I spent this afternoon continuing to look into this x/text/language issue. The issue is basically:

  • The website supports [English, French]
  • When I say I speak [British English, French with a German local, Canadian French] in preference order, then it returns “English” as the best language.
  • But when I add another low preference language to the end of the list [British English, French with a German local, Canadian French, English with a German local] then it returns “French” as the best language.
  • Why does adding another language to the end of my preferences change which language is returned.

🐛 Like the issue author, I absolutely thought this was a bug when I first read it. But after digging into the code for two days I have determined that this is actually working as intended.

Here are the two assumptions about language matching that I learned:

1️⃣ Most people do not speak multiple languages equally.

The algorithm usually puts a heavy emphasis on the first exact language match and then “pins” that language. Docs about assumption 1.

m := language.NewMatcher([]language.Tag{language.English, language.French})

desired, _, _ := language.ParseAcceptLanguage("en-GB, fr")
tag, i, conf := m.Match(desired...)
fmt.Println("case A", tag, i, conf) // en-u-rg-gbzzzz
// Returns English because it is the first exact language match, even though
// "fr" is an exact region and language match.

2️⃣ If a person lists the dialects they know and the languages are not continuous, then it is assumed they speak all of those languages equally well and it will not give extra preference to the first exact language match it finds.

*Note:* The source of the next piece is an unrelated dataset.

Calculated properties

MgAgCaSi₂ (space group I-4m2) | SCAN | DOS within ~0.2 eV of E_F: 0.183 states/eV per atom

For example, if your list of desired language tags are: en-GB, fr-DE, fr-CA, en-DE then I will assume that you speak English and French very well. In this case, the algorithm will not “pin” English even though it is first. Instead it runs the whole algorithm for all of the options and it decides that fr-DE is a better match because of regionality (Germany is closer to France than Great Britain is to the US). Docs about assumption 2.

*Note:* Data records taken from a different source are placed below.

Simulation summary

Formula & Symmetry & Method & Result \\
\hline
Ba-Mg-Al compound BaMg$_6$Al$_2$ & P4/mmm, no. 123 & r2SCAN & electron occupation of the 5p subshell per barium atom 6.0; E$_F$-referenced center of mass of the occupied Ba 5p partial DOS -13.56 eV; electron occupation of the 3p subshell per aluminum atom 3.3; E$_F$-referenced center of mass of the occupied Al 3p partial DOS -1.80 eV \\
Ba$_4$N$_2$ICl & R-3m, no. 166 & r²SCAN+rVV10 & electron occupation of the 3p subshell per chlorine atom 5.7; centre of gravity of the occupied Cl 3p states with respect to the top of the valence band -4.83 eV \\
KH$_3$FPO$_4$ & P2$_1$/c, no. 14 & r2SCAN & electron occupation of the 3p subshell per potassium atom 6.0; centre of gravity of the occupied K 3p states with respect to the top of the valence band -10.24 eV; electron occupation of the 1s subshell per hydrogen atom 0.3; centre of gravity of the occupied H 1s states with respect to the top of the valence band -6.88 eV; electron occupation of the 3p subshell per phosphorus atom 1.1; centre of gravity of the occupied P 3p states with respect to the top of the valence band -4.89 eV \\
C$_{11}$H$_{14}$N$_2$O$_7$S & P2$_1$, no. 4 & r²SCAN+rVV10 & electron occupation of the 2p subshell per nitrogen atom 3.6; centre of gravity of the occupied N 2p states with respect to the top of the valence band -5.87 eV; electron occupation of the 3p subshell per sulfur atom 1.7; centre of gravity of the occupied S 3p states with respect to the top of the valence band -6.80 eV \\
C$_{17}$H$_{15}$ClO$_2$ & P2$_1$, no. 4 & r²SCAN+rVV10 & electron occupation of the 3p subshell per chlorine atom 5.1; centre of gravity of the occupied Cl 3p states with respect to the top of the valence band -3.66 eV \\
BiPbO$_2$Cl & Cmcm, no. 63 & r2SCAN & electron occupation of the 6p subshell per bismuth atom 1.4; centre of gravity of the occupied Bi 6p states with respect to the top of the valence band -3.23 eV; electron occupation of the 2p subshell per oxygen atom 4.9; centre of gravity of the occupied O 2p states with respect to the top of the valence band -2.45 eV; electron occupation of the 3p subshell per chlorine atom 5.6; centre of gravity of the occupied Cl 3p states with respect to the top of the valence band -1.80 eV \\
La3Mg4Pt4 & Immm & r2SCAN & electron occupation of the 5d subshell per lanthanum atom 2.3; E$_F$-referenced center of mass of the occupied La 5d partial DOS -2.61 eV; electron occupation of the 4f subshell per lanthanum atom 0.2; E$_F$-referenced center of mass of the occupied La 4f partial DOS -2.18 eV; electron occupation of the 5d subshell per platinum atom 9.2; E$_F$-referenced center of mass of the occupied Pt 5d partial DOS -3.34 eV \\
ZrVCl6 & P-31c & r²SCAN+U+rVV10 & electron occupation of the 4d subshell per zirconium atom 2.4; electron occupation of the 3d subshell per vanadium atom 3.6; centre of gravity of the occupied V 3d states with respect to the top of the valence band -0.91 eV; electron occupation of the 3p subshell per chlorine atom 5.4; centre of gravity of the occupied Cl 3p states with respect to the top of the valence band -3.57 eV \\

desired, _, _ = language.ParseAcceptLanguage("en-GB, fr-DE, en-DE")
tag, i, conf = m.Match(desired...)
fmt.Println("case B", tag, i, conf) // fr-u-rg-dezzzz

// Because of the ordering of dialects, the algorithm assumes this speaker
// knows English and French well. Returns French because Germany is closer to
// France then Great Britain is to the US.

🎉 I may not have made a code contribution, but at least I helped!